The 4th Annual Global Student Leadership Summit (GSLS) is being held on from April 7-10 in Miami, FL concurrently during the 6th Annual Diversity Abroad Conference. GSLS is an innovative and unique opportunity for students returning from global opportunities to gain leadership and professional development skills among a cohort of diverse young leaders from around the country.
We’ve written at length about the benefits of GSLS as a unique re-entry opportunity for diverse students who have recently been abroad. GSLS students have shared incredible insights with us following their experience at the conference; and you can read more about their experiences through their firsthand accounts here:
By sharing their feedback with us about GSLS, students have confirmed that GSLS is a much-needed space for first abroad students and global leaders. We’re excited to feature two student alumni who have shared with us exactly how GSLS has impacted them personally and professionally.
Amira Beasley, Miami University Graduate, GSLS 2016 Alumna
In May of 2015, I boarded a flight flying from Madrid, Spain to Cincinnati, Ohio. Although I had spent five months studying in Madrid, my semester abroad felt surreal. I was grateful that my family, friends, and study abroad advisor had helped me knock down the obstacles that came with being a first generation student of color studying abroad. While on the plane home, I promised myself that I would find a way to help other students like me study abroad.
As the questions from friends and family died down, I decided to get to work in fulfilling this mission, but I had no idea where to start. Outside of my pictures and passion for international education, I felt like I didn’t have the right tools or platform to work on my mission. That’s where GSLS came in.
GSLS built the foundation of my international education activism. It surrounded me with exceptionally bright students and educators from all around the country who were equally as passionate about international education as I was. The two things about the conference that created lasting memories for me were the amazing sessions and the amount of support I received while there.
The hardest part about attending GSLS was picking which sessions I wanted to attend. Each session was an opportunity to learn an essential skill to help me make sense of my time of abroad and learn how to share that experience with others.

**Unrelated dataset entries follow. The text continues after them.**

Simulation summary

Calculations on Ni₃GeO₈ (R-3m) with r²SCAN yield a ρ of 5.09 g/cc, a formation energy ΔE_cp relative to the most competing phases of 64 meV per atom and a crystal binding energy relative to isolated atoms of 4.44 eV/atom.

Calculations on Ga₂ZnGeN₄ (I-4) with r²SCAN yield a κ_ph,a (300 K, r2SCAN BTE) of 87.99 W/mK, a b-axis κ_l at T = 300 K obtained by solving the BTE with the r²SCAN functional of 87.99 W/mK, a c-axis phonon thermal conductivity κ_ph at T = 300 K (Boltzmann transport equation, r²SCAN meta-GGA) of 85.72 W/mK, a mean free path above which phonons carry half of the heat at 300 K (Boltzmann transport, r²SCAN) of 372.0 nm, an isotopically pure average lattice thermal conductivity at 300 K (r2SCAN, BTE) of 97.98 W/mK and a 4ph scattering rate Γ_4ph normalised by the total rate for heat-carrying modes at 300 K (BTE with r2SCAN force constants) of 3.4 %.

With r2SCAN+rVV10, we obtain for MgPtBi (F-43m) a theoretical VBM–CBM gap of 0.00 eV.

Calculations on CaGeO₃ (I4₁/a) with r²SCAN yield a bulk modulus K of 129 GPa. Measurements on it find a bulk modulus of 124 GPa (garnet).

With PBEsol, with HSE06's band energies, we obtain for Ge₃Si (P-4m2) (carriers: holes, level: full, length: 16, thickness: 5, oxide: 1, gates: 2, supply: 0.7, off: -8) (remark: with a gap too narrow to bar tunnelling) an inverse subthreshold slope of the p-channel FET of 69 mV per decade and a drain-induced barrier lowering (DIBL) of the p-channel transistor of 51 mV/V.

With r2SCAN+rVV10, we obtain for Y5AsTe4 (I4/mmm) a transport spin polarization (negative if minority spins dominate) of 0.00 %, a Fermi velocity (RMS average) of 6.07 10⁵ m/s, a minimum plasma frequency over all directions of 1.55 eV, a resistivity × mean free path (ρλ) of 22.3 10⁻¹⁶ Ω m², a minimum ρλ over the transport axes of 16.1 10⁻¹⁶ Ω m² and a resistivity × electron MFP, worst axis of 97.9 10⁻¹⁶ Ω m².

With r2SCAN, for the best-conducting or the mean polarisation, we obtain for In5GaSn (Pbcm) an energy ħω_pl of the lowest plasma resonance (highest-conductivity or mean polarisation) of 11.67 eV.

Calculations on BaGe₂O₅ (Cmce) with a photodiode's simulation (drift-diffusion, with HSE06's gap and AMSET on r2SCAN's bands) yield a photodiode 3 dB bandwidth of 2.27 GHz, a bandwidth-efficiency product (BEP) of 2.02 GHz, a photocurrent density at saturation of 928.5 A/cm² and a QE at 266 nm of 89 %.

In addition to getting the opportunity to attend some incredible sessions, my experience at GSLS was also characterized by the amount of support I received while there. I not only felt immensely supported by my peers, I also felt supported by the educators. During the student presentations, they picked our brains to see how they could better support diverse students like us in the future. This made me feel like I had a stake in future efforts of diversifying international education. This was key in making me 100% invested in the mission ahead.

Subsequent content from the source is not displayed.